Do you want to increase revenue for your financial advisory firm in 2019? Of course you do! If you’re aiming to get more from high-net-worth families with complex planning needs, then it’s time to ungate your content.

What do I mean by ungate? I mean that it’s time to get your marketing content out from behind your contact forms and share it freely with your prospects and centers of influence.

Let me ask you three questions:

  1. How many leads are you generating through gated content?
  2. How many of those leads are high-net-worth families?
  3. How many of those families convert to clients?

If you are pursuing a retail-driven strategy, then gated content will serve you well. You can put guides, white papers and checklists behind contact forms. Prospects on the lower end of the net-worth spectrum will trade their contact information for your content.

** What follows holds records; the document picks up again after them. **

At the HSE06+D3 level, SbOF (space group Pbca) shows a calculated band gap of 4.41 eV.

At the DD-r2SCANH with spin-orbit coupling level, Sc3RhO6 (space group R-3) shows a calculated band gap of 4.38 eV.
crystal & space group & case & functional & remark & result & experiment \\
\hline
rhombohedral Co4GeSi3 & #146 & neutral Ge on the Co site (next to 6 Co, 1 Ge and 6 Si), supercell of 32 atoms & DFT (PBEsol) & - & mean outward displacement of first-shell atoms from the defect site 0.053 Å; maximum atomic displacement in the host lattice 0.219 Å & - \\
4H diamond (C) & - & - & PW91 & - & V/N 5.7 A^3/atom & C (Fd-3m): volume = 5.67 Å³/atom (283 K, diffraction) \\
monoclinic Cd4SSeTe2 & #6 & neutral Te on the S site, supercell of 32 atoms & DFT (PBEsol) & - & mean outward displacement of first-shell atoms from the defect site 0.222 Å; maximum atomic displacement in the host lattice 0.233 Å & - \\
monoclinic W2MoS3Se3 & #8 & 2D form, 1 ML & optB86b-vdW & doubtful: it includes the strain energy of another functional's geometry & ΔHf -0.72 eV atom⁻¹ & - \\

But what about people at the higher end of the income spectrum? They value their privacy. Nothing you can offer is worth giving away their identity to a stranger.

Develop a Marketing Touchpoint Mix

If gated content won’t drive revenue from high-net-worth families, then what will? Developing relationships with their other trusted advisers and plan on working your way toward your ideal clients through these advisers, who serve as centers of influence (COI). To do this, you will need a strong marketing touchpoint mix designed for a cohesive user experience.

What does a strong marketing touchpoint mix include?

  • Pitch deck. Your pitch deck should cover who you are, who you help and how you help. Create a tailored version for COI meetings that speaks to how you help shared clients.
  • Make it as simple as possible for prospects and COIs to learn about you and your firm. A positive experience with your website that is consistent with your other materials can greatly increase the perceived professionalism of your firm.
  • Social media. For most firms, this will be the use of LinkedIn to maintain connections with COIs. Publishing your blog content here is an easy way to stay top of mind and demonstrate content cohesion.
  • Email marketing. Create a consistent, ongoing touchpoint with your COIs by producing an informative, relevant and valuable email newsletter.
  • Events and sponsorships. Present your firm in event programs and sponsorship materials in the same manner that you do across other platforms.
  • Webinars, guides and expert-level content. This is the content that should be readily available. An acceptable bridge to cross is a registration form for a webinar. Beyond that, make it very easy for prospects and their trusted advisers to quickly see these demonstrations of your expertise.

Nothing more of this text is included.